The British multinational banking giant HSBC will sell of its Turkey and Brazil operations and reduce its global network of retail banks by 12 percent. Experts say the bank could not keep up with the competitive system
International banking giant HSBC is to sell off its Turkey operation.
The move comes days after the company was hit with a $53-million dollar fine over tax evasion. HSBC is set to cut up to 25,000 jobs in an effort to achieve $5 billion in savings, the bank said yesterday. In a statement to the Hong Kong Stock Exchange, HSBC said that the job cuts were roughly equivalent to 10 percent of the bank's global workforce.
No decision however, was made on moving the bank's headquarters out of the United Kingdom; an announcement about that issue will be made at a later date, the statement said. The bank also said that it will sell off its Brazilian operations, raising about $5 billion overall through the divestments. HSBC described the move as a "significant reshaping" of its business portfolio.
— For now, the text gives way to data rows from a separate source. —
Properties predicted by machine learning for possibly hypothetical materials (not calculations):

| crystal | symmetry | system | functional | remark | result |
|---|---|---|---|---|---|
| Pnma TiB(001) on Fm-3m K2PtCl6(100) | - | - | ML-r2SCAN+rVV10 | this method failed a lab check | work of separation 1.24 J m⁻² |
| Ba2Pd6CuP (barium palladium copper phosphide) | R-3m, #166 | - | ML-r²SCAN | - | predicted E_g 0.00 eV |
| NaPaV2O8 (sodium protactinium vanadium oxide) | P-3m1, #164 | - | ML-r²SCAN | - | average electron effective mass 2.75 m0 |
| Co3InSnS2 (cobalt indium tin sulfide) | R-3m, #166 | F at the S position, at the allowed chemical potentials that minimize its formation energy | ML-r2SCAN with HSE06 band edges | further charges may be stable | formation energy with the Fermi level at midgap 1.61 eV |
| Au-Zn-In compound Au8Zn3In2 | Cmmm, #65 | - | ML-r²SCAN | - | predicted E_g 0.00 eV |
| RbAl2GeAs(10-13) slab | P3m1, #156 | - | ML-r2SCAN+rVV10 | - | surface energy σ 0.56 J m⁻² |
| cadmium sulfide (CdS) | P63mc, #186 | Cd vacancy diffusion, ion charge: 2, path: the easiest | ML-r2SCAN+rVV10 on a learned potential's paths | - | migration barrier E_m 0.82 eV |
| Ca3Sc7Co2Si7 (calcium scandium cobalt silicide) | Cmce, #64 | - | ML-r²SCAN | - | predicted E_g 0.00 eV |
| silver (Ag) | - | dilute Sc dopant | ML-r²SCAN | - | enthalpy of solution from the pure element -0.50 eV |
| R-3m CdCN2(01-12) on P4/nmm BiOI(001) | - | - | ML-r2SCAN+rVV10 | this method failed a lab check | work of separation 0.28 J m⁻² |
| amorphous SiO2/HfO2 gate stack with 75% W–25% In oxide dipole layer | - | - | ML-r²SCAN | a learned potential made the glass; this method failed a lab check; the HfO2 is largely crystalline | ΔV_th -0.209 V |
| amorphous SiO2–La2O3–B2O3 (61.1 mol% SiO2, 28.5 mol% La2O3, 10.4 mol% B2O3) | - | - | ML-r2SCAN+rVV10 | a learned potential made the glass | density 4.29 g cm⁻³ |
| amorphous As53Te12Se35 (at.%) | - | - | an ML model of a learned potential | - | density 4.53 g cm⁻³ |
| Ca2PtN2 (calcium platinum nitride) | I4/mmm, #139 | for T = 300 K | ML-r²SCAN | - | k_L (no isotope scattering) 10.4 W m-1 K-1 |
| YGa on AlN(000-1) | - | - | ML-r2SCAN with HSE06 band edges | this method failed a lab check | n-type Schottky barrier height 2.32 eV |
| Ca-Cu-Zn compound Ca3Cu2Zn4 | C2/m, #12 | - | ML-r²SCAN | - | ρ(300 K) 17.6 μΩ cm |
| two-layer ScAgP2S6 slab | - | - | ML-r2SCAN+rVV10 | this method failed a lab check | work of separation 0.242 J m⁻² |
| Mg3F10 (magnesium fluoride) | Cmmm, #65 | - | ML-r2SCAN+U | - | ΔH_f -2.55 eV atom⁻¹ |
| Ti7WC8 (titanium tungsten carbide) | P4332, #212 | (310) surface | ML-r²SCAN | - | workfunction 4.07 eV |
| SbTi3N(110) slab | Pm-3m, #221 | - | ML-RPBE | - | ΔE_NH2* (RPBE) -1.50 eV |
| Er5Y3C (erbium yttrium carbide) | P63/mcm, #193 | (0001) surface | ML-r²SCAN | - | surface energy σ 1.07 J m⁻² |
| Sr-Mg-Ni compound SrMg2Ni2 | I4/mmm, #139 | - | ML-r²SCAN | - | bulk modulus 53 GPa |
| amorphous ZrO2–Na2O–Li2O (88.9 mol% ZrO2, 6.1 mol% Na2O, 5 mol% Li2O) | - | - | ML-r2SCAN+rVV10 | a learned potential made the glass | density 5.09 g cm⁻³ |
| Sc4GeSiC2 | P-6m2, #187 | - | ML-r²SCAN | - | predicted E_g 0.00 eV |
| BaLa4Bi7Os14O48 | P1, #1 | - | ML-r²SCAN | - | unscreened plasma frequency 0.74 eV |
| KIn(SeO3)2 | Pnma, #62 | - | ML-r²SCAN | - | average electron effective mass 0.81 m0 |
| ML BiOI in contact with VSe2 | - | - | ML-r2SCAN+rVV10 with HSE06 band edges | this method failed a lab check | n-type Schottky barrier height 0.38 eV |
| distrontium silicide (Sr2Si) | Pnma, #62 | Nb at the Si position | ML-r2SCAN with HSE06 band edges | further charges may be stable | transition level ε(0/1+) measured from the VBM 0.45 eV |
| MgMo2O5 (magnesium molybdenum oxide) | Cmcm, #63 | - | ML-r2SCAN+U | - | average electron effective mass 4.0 m0 |
| Li-Mg-Zn compound LiMg3Zn | Cmcm, #63 | (010) surface | ML-RPBE | - | energy of oxygen adsorption with the revised Perdew–Burke–Ernzerhof (RPBE) functional -1.74 eV |
| amorphous Ge60Hf23Ti17 oxide | - | - | ML-r2SCAN+rVV10 | a learned potential made the glass | density 5.08 g cm⁻³ |
| Hf3ZrS8 (hafnium zirconium sulfide) | R-3m, #166 | Nb at the Zr position | ML-HSE06 | further charges may be stable | transition level ε(0/1+) measured from the VBM 1.08 eV |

The job cuts will include up to 8,000 of HSBC's 48,000 British-based staff, as the bank rebrands its branches in Britain and reduces its global network of retail banks by 12 percent.
Speaking to Daily Sabah, economist Kerem Alkin said that the global crisis, which started in 2008, has raised the question if the international banks should operate in every continent. "After the crisis hit the economies, European banks had to recall their operations in Latin American countries," said Alkin and added that banks prefer to maintain its operations in the countries they are successful in. Alkin underlined the strong structure of the Turkish banking system and said while Turkey has its own highly competitive system, it is crucial to understand customers' needs.
"Russian Sberbank had to learn the personal banking system first, when they took over Turkey's Deniz Bank. If you can't understand what the expectations of the customers are and keep pace with the active competitiveness, you would fail. It is that simple," said Alkin.
Among its objectives, achieving a return on equity of greater than 10 percent by 2017 through annual cost cutting intended to save about $4 billion each year. Last year, return on equity hit 7.3 percent, down from 9.2 percent in 2013. The bank had planned on 10 percent ROI in 2014. HSBC also promised to increase its investments in Asia. It will target insurance and asset management as areas for growth in the region. "We recognize that the world has changed and we need to change with it. That is why we are outlining...strategic actions that will further transform our organization," said HSBC Chief Executive Stuart Gulliver.
"The world is increasingly connected, with Asia expected to show high growth and become the center of global trade over the next decade," chief executive Stuart Gulliver said. "HSBC is in a unique position to benefit from Asia's development, as Asia's leading international bank," the bank said in a report on its planned restructuring. It plans to develop its business in southern China's booming Pearl River Delta, adjoining Hong Kong, and in the ASEAN region. Shanghai will become a "key emerging financial center and focus for HSBC," as it seeks to capitalize on its position as the "leading international bank" for transactions in China's renminbi currency. The bank also aims to "capture opportunities in wealth, trade and investment flows in Singapore and Malaysia," and develop new business in Indonesia.
On June 4, HSBC was fined $53 million by Swiss authorities in a tax evasion case from leaks about the bank's clients in 2008. The bank is still litigating similar charges, along with allegations of money laundering in the U.S. Gilbert said that the bank's new strategy would involve getting smaller, a move away from HSBC's aggressive acquisition efforts in previous years.